For the 12 months prior to Rix LJ’s judgment, amazingly the law provided little or no protection for any confidential information provided to a local authority. And you might be shocked to know that any applicable contractual confidentiality obligations of the local authority were, for all practical purposes, unenforceable. In fact, as a result of Mr Justice Cranston’s judgment in the court of first instance2, Nottinghamshire County Council was obliged to disclose to a local campaigner Veolia’s entire financial model for the 2006 Nottinghamshire Waste Management PFI.
This position arose due to a major gap in the wording of the Audit Commission Act 1998. Under this Act “persons interested” are entitled to inspect and make copies of the accounts of a local authority “and all books, deeds, contracts, bills, vouchers and receipts relating to them”. Although the Act prohibits disclosure of information obtained by any person acting on behalf of the Audit Commission, critically it does not mention any restriction on the use or disclosure of information obtained by “persons interested”. As a consequence it was held at the court of first instance that Mr Dowen, a local campaigner, was entitled to inspect and take copies of all contracts relating to the local authority’s accounts, which included a full copy of the project agreement Nottinghamshire Waste Management PFI. It was held that the statutory duty to disclose set out in the Audit Commission Act 1998 “trumps the confidentiality obligations in the contract”.

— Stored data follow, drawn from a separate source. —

B3LYP predicts that Pb$_2$VO$_2$(SeO$_3$)$_2$Cl in P2$_1$ has a cell length a of 8.687 Å, a length of lattice vector b of 5.378 Å, a length of lattice vector c of 11.223 Å and a lattice parameter β of 113.30 °. Experimentally, it has a = 8.333, b = 5.317, c = 10.71 Å (single crystal, 293 K, single-crystal X-ray diffraction, on the paper's own axes).
vdW-DF3-opt2 predicts that Ni2Si in Pnma has an isotropic shear modulus of 61.7 GPa, an effective isotropic Young modulus Y of 168 GPa, a Poisson's ratio of a randomly oriented polycrystal of 0.360, a second-order elastic constant C$_{11}$ of 222 GPa, a second-order elastic constant C$_{12}$ of 156 GPa and a second-order elastic constant C$_{13}$ of 150 GPa. In the lab, it shows a Young's modulus of 160.88 GPa.
PBEsol with ACBN0's U's gives wurtz-kesterite Li$_2$ZnSnSe$_4$ (r2SCAN-optimized structure) a calculated band gap of 2.5 eV. As measured, it has a band gap of 2.0 eV (powder, diffuse reflectance).
vdW-DF-cx gives EuGa$_2$Se$_4$ in Fddd a cell length a of 12.765 Å, a length of lattice vector b of 21.033 Å and a length of lattice vector c of 21.218 Å. In experiments on it, a = 12.736, b = 21.336, c = 21.579 Å (diffraction, on the paper's own axes).
B3LYP gives kotoite-type Ni$_3$(BO$_3$)$_2$ a static k value of 8.
PET-MAD (a learned potential that was trained on r²SCAN), at its own relaxed structure and not DFT's predicts that orthorhombic KCN in Pmmn has a volume of 23 Å3/atom.
SCAN predicts that hexagonal Pd2Ge in P-62m has a net magnetic moment μ of 0.0 μB/atom.
PBE+D3 gives VCl3 in R-3 a spin magnetic moment of V of 1.68 μB.
B3LYP gives Ta4AlC3 in P63/mmc a second-order elastic constant C$_{33}$ of 434 GPa, a second-order elastic constant C$_{44}$ of 125 GPa and a second-order elastic constant C$_{66}$ of 162 GPa.
r²SCAN0 gives NbSbO$_4$ in Pna2$_1$ a volume of 13 Å3/atom. Experiment gives NbSbO4 (Pna21) a volume of 13.47 Å³/atom (diffraction).
PBE predicts that chalcopyrite MnGeAs$_2$ has a spin magnetic moment of Mn of 3.72 μB.
optB86b-vdW gives tetragonal Mn$_2$B a spin magnetic moment of Mn of 0.95 μB and a spin magnetic moment of B of 0.00 μB.
PBE gives Heusler Cu$_2$NiSn a formation energy per atom of 0.0 eV/atom. In the lab, Cu2NiSn (alloy, Fm-3m) shows a formation enthalpy of -0.1461 eV/atom (298 K, tin solution drop calorimetry).
BEEF-vdW gives ErAu in Pm$\bar{3}$m a volume of 23 Å3/atom. In experiments on it, the volume is 21.94 Å³/atom (diffraction).
r²SCAN+rVV10 gives Si2ON2 in Cmc21 a second-order elastic constant C$_{33}$ of 335 GPa, a second-order elastic constant C$_{44}$ of 144 GPa and a second-order elastic constant C$_{66}$ of 78.3 GPa.
PBE0 predicts that lithium nitrate in R-3c has a formation energy per atom of -1.0 eV/atom. Experiment gives it a formation enthalpy of -115.47 kcal/mol (298 K).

Veolia appealed to the Court of Appeal where, fortunately, common sense prevailed. The courts, as you would expect, are very reluctant to interpret legislation so as to plug gaps or apparent errors in statutes as passed by Parliament. Their role is to interpret, not legislate. However, where literal wording in a statute has startling or unreasonable consequences, the courts will ordinarily not construe general words in a statute as overriding fundamental human rights3. The intention to override such rights must be expressly stated or appear by necessary implication. This method of interpretation of black letter law is known as “reading down”.

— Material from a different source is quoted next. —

When a (102)-oriented surface of Ti$_2$Ru$_4$SnGe in I4$_1$/amd, tetragonal is calculated with r2SCAN+rVV10, the surface energy σ is 2.6 J/m^2.
When a (101)-oriented surface of HfW$_2$O$_6$ in Pnma, orthorhombic is calculated with r²SCAN, the surface energy σ is 1.8 J/m^2.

At the GW (G0W0 from LDA) level, SnO2 (P42/nmc) (on the lattice of ZrO2) shows a theoretical energy gap of 1.62 eV. Measurements on SnO2 (phase not stated) find a band gap of 3.5 eV (approximate value, undoped n-type).

According to HSE06@PBE, KNaPt4Se3S3 (Cm) (+1.6% biaxial strain in the (001) plane) has a theoretical energy gap of 1.62 eV.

Interestingly, in the Veolia case Rix LJ stated that confidential information is a well-recognised species of property, protected by the common law and recognised in other statutes such as the Freedom of Information Act 2000, as well as the European Convention on Human Rights (ECHR). Article 1 of the ECHR states that “every natural or legal person is entitled to the peaceful enjoyment of his possessions”. This includes companies. Further, the 2004 Procurement Directive4 provides that contracting authorities shall not disclose “information forwarded to [them] by economic operators which they have designated as confidential; such information includes, in particular, technical or trade secrets and the confidential aspects of tenders”.
Rix LJ held that the state cannot interfere with rights to confidential information without justification and accordingly he saw “no difficulty” in reading down section 15(1) so as to provide an exception for confidential information. As a result Mr Dowen was not entitled to inspect and take copies of Veolia’s5 confidential information.

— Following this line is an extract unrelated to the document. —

[r2SCAN+rVV10] BiAlO₃ in its defect-pyrochlore form, stress-free, space group Cc (remark: not checked against measurements; the defect-pyrochlore cell's phonons weren't tested): lattice constant along the shortest axis = 8.488 Å, second-largest lattice parameter = 10.614 Å, longest lattice parameter = 11.624 Å, volume per formula unit = 65.42 Å^3, Δr_max from ideal atomic positions = 1.80 Å
[r2SCAN+rVV10] bare wurtzite ZnO(101̄0) surface, surface Zn atom (bonded to 3 O, and to N of the adsorbate; 0.1 Å below the adsorbate-free surface's top heavy atom; one of 2 alike) beside the adsorbed product of the step Hf(NEtMe)4 → Hf(NEtMe)3* + NEtMe*, coverage 0.75 per nm² (remark: the product may have lower forms): min. Zn-O bond distance = 1.94 Å, largest bonded Zn–O distance = 2.03 Å, substrate–adsorbate bond distance d(Zn–N) = 2.05 Å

The Court of Appeal judgment therefore provides useful clarification of the law and reassurance that it is possible to protect confidential information despite recent legislation and the increasing trend to maximum transparency in public sector affairs. Companies should be aware that their confidential information is property which can be protected like any other asset. In negotiating PPP contracts it is therefore totally reasonable to insist on proper protections to ensure confidentiality is maintained for valuable confidential information. It is important to note, however, that rights under the ECHR can be waived or varied by agreement: accordingly, great care should be taken, wherever possible, to avoid any such clauses in PPP contracts.